- The Washington Times - Wednesday, October 11, 2006

During the Dow Jones Industrial Average’s seven long years of recovery, investors looked elsewhere for faster profits, pumping money into everything from Las Vegas town houses to Brazilian paper companies to gold.

Now that the Dow has topped the heights of January 2000 and is hitting records nearly every day while real estate and gold are wilting, analysts say that investors shouldn’t ignore the blue-chip stocks that were once the mainstay of their portfolios.

“Investors should not miss the message that larger stocks might be coming back,” wrote Richard Bernstein, Merrill Lynch’s chief strategist.

The Dow is an index built of 30 big companies, a menu of household names meant to represent the market as a whole. Dow components include Alcoa, Boeing, Citigroup, DuPont, McDonald’s and AT&T.; Its bigger cousin, the Standard & Poor’s 500 Index, tracks 500 mostly large company stocks, including all 30 stocks in the Dow.

Anyone trumpeting the Dow’s return to lofty heights at the beginning of the year would have been lonely. But the Dow’s fortunes turned in the spring, when the winning investments of the past five years — commodities such as oil and gold, stocks in emerging markets such as India, home-building companies and energy stocks — started to decline.

Investors who had been ready to bet it all on climbing zinc prices woke up and realized their investments were no safer than a day at the track. Suddenly, boring looked good.

“Money that a year ago would have been invested in Miami condos and six months ago would have been invested in crude oil futures is now looking for a home,” said John Skjervem, chief investment officer of Northern Trust’s personal financial services business.

Money is like water — it has to go somewhere. As it was, it flowed into many of the big stocks that make up the Dow last month. Not every Dow stock had a September to brag about, but the ones that did, such as Boeing and McDonald’s, muscled the index to new heights.

If happy days for the lumbering giants of the stock market depend on riskier investments taking a tumble, the Dow may stay in the clouds.

Merrill Lynch said in a September note that prices for commodities, including oil and precious metals, were 60 percent above what could be explained by the rational economics of supply and demand. Merrill said September’s decline in commodities prices may be “the beginning of a protracted bear market.”

Stock in smaller companies have also had a great run over the past four years. But investment companies, such as Wachovia Securities, are beginning to tell clients to sell some of these stocks and lock in profits.

Emerging markets were another area that won investors over. While stocks in countries such as India and Indonesia continue to see exceptional advances for the year, a continued decline in commodities prices could hurt stocks in commodities-rich countries such as Brazil and Russia.

As for housing, it stopped looking like a sure-thing investment months ago. Moody’s Economy.com has said that housing prices could decline in 133 of the nation’s 379 metropolitan areas, with prices continuing to drop in some areas until 2008. Declines in home prices, in turn, mean lower prices for materials used to build new homes.

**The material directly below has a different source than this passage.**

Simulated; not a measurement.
{"formula": "ScIn(BO3)2", "space_group": "R-3", "property": "elastic stiffness", "method": {"name": "r²SCAN, from the stresses under strains of about 1% with the atoms relaxed, at 0 K", "program": "dft", "known_error": "In our tests of r²SCAN on semiconductors and insulators without moments, the bulk modulus was typically 6% from the measured one (167 crystals), and the shear modulus 4%, mostly too high (57)."}, "notes": ["The constants are the independent ones, in Voigt's notation, with x along a and y in the plane of a and b.", "The first three moduli are a polycrystal's, as Hill's means of Reuss's and Voigt's bounds, and they give the sound speeds and the Debye temperature. The hydrostatic bulk modulus is a single crystal's, in the limit of zero pressure. The minimum conductivity is Cahill's estimate of what vibrations alone would carry in the same solid fully disordered, at high temperature, and isn't the crystal's.", "An elastically stable crystal can still have unstable vibrations.", "The remaining notes are on the crystal's structure and ground state.", "The gap in r²SCAN is typically 20 to 30% too narrow, by our tests."], "values": {"bulk_modulus_GPa": 175, "shear_modulus_GPa": 82.4, "young_modulus_GPa": 214, "poisson_ratio": 0.3, "elastically_stable": true, "elastic_constants_GPa": {"C11": 345, "C12": 138, "C13": 116, "C33": 206, "C44": 78.3, "C14": 26.4, "C15": 2.3}, "density_g_per_cm3": 4.49, "hydrostatic_bulk_modulus_GPa": 168, "bulk_modulus_bounds_GPa": [168, 182], "shear_modulus_bounds_GPa": [77.8, 87.0], "universal_anisotropy_index": 0.67, "bulk_over_shear_modulus": 2.12, "young_moduli_along_x_y_z_GPa": [246, 246, 150], "linear_compressibilities_along_x_y_z_per_TPa": [1.24, 1.24, 3.46], "longitudinal_sound_speed_km_per_s": 7.96, "transverse_sound_speed_km_per_s": 4.28, "mean_sound_speed_km_per_s": 4.78, "debye_temperature_K": 655, "minimum_lattice_thermal_conductivity_W_per_m_K": 1.9}, "structure": {"cell": {"a": 4.804, "c": 15.387}, "sites": [["Sc", "3a", 0, 0, 0], ["In", "3b", 0, 0, 0.5], ["B", "6c", 0, 0, 0.2503], ["O", "18f", 0.0084, 0.2907, 0.7493]], "relaxed_in": "r²SCAN", "starting_structure": "a calculated one, made by putting other elements into a structure from the Materials Project or the Crystallography Open Database and relaxing it with the learned potential PET-OMat"}, "ground_state": {"method": "r²SCAN", "program": "dft", "energy_above_hull_meV_per_atom": 0, "magnetic_order": "none"}, "run_times": {"this_property": ["r²SCAN relaxation in a fixed cell for the elastic constants, 4 runs (10 atoms, 196 k-points, 4 steps): 10 to 13 s each on 16 vCPUs (AMD EPYC), summing to 47 s."]}}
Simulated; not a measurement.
{"formula": "Pu3I7Cl", "space_group": "P3m1", "property": "a calculation that gave no result", "of": {"calculation": "the phonons' Boltzmann equation", "settings": {"functional": "r2SCAN", "temperature": 300, "grain": 100}}, "method": {"name": "the phonons' Boltzmann equation, for the crystal as relaxed in r²SCAN+rVV10", "program": "dft"}, "notes": ["The remaining notes are on the crystal's structure and ground state.", "A partly filled 5f shell has several states in r²SCAN, and a calculation can end in one that is up to 0.1 eV per atom above the lowest, with another gap and another ranking of the magnetic orders. In our tests, r²SCAN's volumes for metals with moments on plutonium ran from 6% too small to 10% too large. In our tests, r²SCAN put plutonium's dihalides, Pu₂Cl₅ and Pu₂Br₅ 50 to 150 meV per atom below mixtures of the metal and the trihalide. That is doubtful, since a study of the phase diagram of Pu and PuCl₃ found no lower chloride (Los Alamos report LADC-5728).", "The ground state's moments on plutonium are the spins alone, without the orbital moments that spin–orbit coupling brings. The real moments on plutonium, and their order, may be quite different, and in many such metals they vanish.", "Without a U, r²SCAN+rVV10 can turn an insulating oxide or halide with moments into a metal.", "r²SCAN+rVV10 can give a metal moments that are too large, or that the real one lacks, and can choose the wrong order."], "caution": "The crystal's structure or ground state is in some doubt; see the notes after the results.", "structure": {"cell": {"a": 8.882, "c": 6.834}, "sites": [["Pu", "3d", 0.1701, 0.8299, 0], ["I", "1a", 0, 0, 0.2658], ["I", "3d", 0.4992, 0.5008, 0.2651], ["I", "3d", 0.8317, 0.1683, 0.7491], ["Cl", "1b", "1/3", "2/3", 0.8048]], "relaxed_in": "r²SCAN+rVV10", "starting_structure": "a calculated one from the Alexandria database"}, "ground_state": {"method": "r²SCAN+rVV10", "program": "dft", "energy_above_hull_meV_per_atom": 36, "magnetic_order": "ferromagnetic", "kind_of_order_is_decided_in_this_method": false}, "notes_on_the_results": {"notes": ["The conductivity isn't settled, since in 1 of the first 2 pairs of displaced supercells the electrons settled with other magnetic moments than the crystal's at rest. The supercells have other k-points and another smearing than the ground state, which can change a metal's moments too.", "The remaining notes are on the crystal's structure and ground state.", "The magnetic order is undecided, since an order that lay near or below parallel spins in rougher runs has no final run on this structure.", "A distortion to a lower symmetry strains the crystal by up to 0.3% and shifts atoms by up to 0.03 Å, which is averaged out in the structure that is given.", "The ground state's Fermi level lies less than 0.1 eV above a gap of about 0.5 eV, with 1 electron between them for every 11 atoms. DFT can miss strong correlation in the 5f bands of plutonium, so the real states at the Fermi level may be quite different."]}, "run_times": {"this_calculation": ["Drawing of randomly displaced supercells: 2 s on 4 vCPUs (Intel Xeon).", "r²SCAN+rVV10 single point, with its SCF unconverged, 4 runs (110 atoms, 2×2×2 k-mesh, spin-polarised): 1.8 to 5.3 h each on 32 vCPUs (Intel Xeon), summing to 13 h.", "r²SCAN+rVV10 single point, with its SCF unconverged, 2 runs (66 atoms, 12 k-points, spin-polarised): 5.0 to 5.6 h each on 16 vCPUs (Intel Xeon).", "r²SCAN+rVV10 single point, out of memory, 2 runs (110 atoms, 2×2×2 k-mesh, spin-polarised): 2 to 3 s each on 32 vCPUs (Intel Xeon).", "r²SCAN+rVV10 single point, 2 runs (66 atoms, 12 k-points, spin-polarised): 6.3 to 12 h each on 32 vCPUs (Intel Xeon).", "Together these used 1192 vCPU-hours."]}}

Of course, all these tumbles could leave some investors with a much smaller amount of money to invest in stocks. But the declines have also helped keep inflation in check. And temperate inflation has kept Federal Reserve interest rate increases on hold and pushed overall interest rates lower, which is almost always good for corporate profits.

Low interest rates mean “it’s cheaper to borrow money than go bankrupt,” said Dennis J. Block, a mergers and acquisitions partner at law firm Cadwalader, Wickersham & Taft.

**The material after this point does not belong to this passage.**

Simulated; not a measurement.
{"formula": "Y2RuIr", "space_group": "P4/mmm", "property": "electric field gradients and quadrupole couplings", "method": {"name": "r²SCAN", "program": "our DFT code", "known_error": "In our tests on 74 crystals, 83 quadrupole couplings of various elements lay typically 10% from the measured ones, and within 25% four times in five, though small ones can be far off."}, "notes": ["The gradients are for atoms at rest. Vzz is the tensor's principal value of largest size. A coupling is the size of eQVzz/h, for the isotope's tabulated quadrupole moment Q (Stone, IAEA, INDC(NDS)-0833, 2021). The gradients are calculated with harder PAW data than usual, which can change the gradients at elements other than Ir by about a tenth.", "Spin–orbit coupling is left out, which can move the gradients at and beside Ir. In our tests it moved some heavy elements' by next to nothing, and Bi's in Bi₂Se₃ by over half.", "The gradient at Ir is less sure than the known error says. In our repeats of gradients over 0.3 × 10²¹ V/m² that passed our other checks, our DFT code's and VASP's sizes differed by over a quarter at 17 of 48 sites of Ni and 12 of 44 of Ir, against 4% of all others."], "caution": "Some of these results are doubtful; see the notes after them.", "structure": {"cell": {"a": 3.407, "c": 6.788}, "sites": [["Y", "2g", 0, 0, 0.2477], ["Ru", "1c", 0.5, 0.5, 0], ["Ir", "1d", 0.5, 0.5, 0.5]], "relaxed_in": "r²SCAN", "starting_structure": "a calculated one from the Alexandria database"}, "values": {"sites": {"Y": {"Vzz_1e21_V_per_m2": 0.28, "asymmetry": 0.0}, "Ru": {"Vzz_1e21_V_per_m2": 1.88, "asymmetry": 0.0, "isotope": "101Ru", "quadrupole_coupling_size_MHz": 21.0, "highest_NQR_line_MHz": 6.29}}}, "ground_state": {"method": "r²SCAN", "program": "our DFT code", "energy_above_hull_meV_per_atom": 52, "magnetic_order": "none"}, "notes_on_the_results": {"notes": ["By Löwdin's projections, Ir's d orbitals hold 8.12 electrons, and dxy + dx²−y² − (dxz + dyz)/2 − dz² is 0.00, with z along the axis of Vzz. These counts move charge from anions to cations, so they compare only between sites with like neighbours, and to about 0.03 electron. A positive imbalance makes Vzz more positive, but uneven p orbitals, which aren't counted, often outweigh it.", "At Y and Ru, a coarser mesh of k-points may change the gradient by up to a quarter, or by 0.04 × 10²¹ V/m² where it is small.", "The remaining notes are on the crystal's structure and ground state.", "Another structure of this formula, one from the Materials Project in space group Fm-3m, lies 21 meV per atom below the crystal."]}, "run_times": {"this_property": ["Our DFT code, r²SCAN single point with electric field gradients (4 atoms, 12,672 k-points, 800 eV cutoff): 47 s on 16 vCPUs (Intel Xeon).", "Our DFT code, r²SCAN single point with electric field gradients (4 atoms, 5,054 k-points, 800 eV cutoff): 90 s on 4 vCPUs (Intel Xeon).", "Our DFT code, r²SCAN single point (4 atoms, 2,700 k-points): 33 s on 4 vCPUs (Intel Xeon).", "Together these used 21 vCPU-minutes."]}}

The consensus on Wall Street is that the economy will slow, without diving into a recession. Analysts forecast the 18th straight quarter of double-digit earnings growth for the companies in the S&P; 500, which, while far from its heights, is up 8 percent for the year.

Shares of big companies also have another thing going for them: They look cheap.

Seventeen quarters of double-digit corporate earnings growth, coupled with tepid increases in stock prices, have taken the group’s price-to-earnings multiples, the most popular method of valuation, to low levels not sustained since 1995, said Ed Keon, Prudential’s chief strategist.

“The combination of a poor outlook for alternatives and a good outlook for stocks is what’s brought people back to the market,” Mr. Keon said.

One potential pothole for the economy would be if weakness from the auto and home sectors spread elsewhere, Mr. Skjervem said.

“None of this would be constructive for stocks unless the economy were going to keep growing,” said Harvey Hirschhorn, portfolio strategist at Bank of America.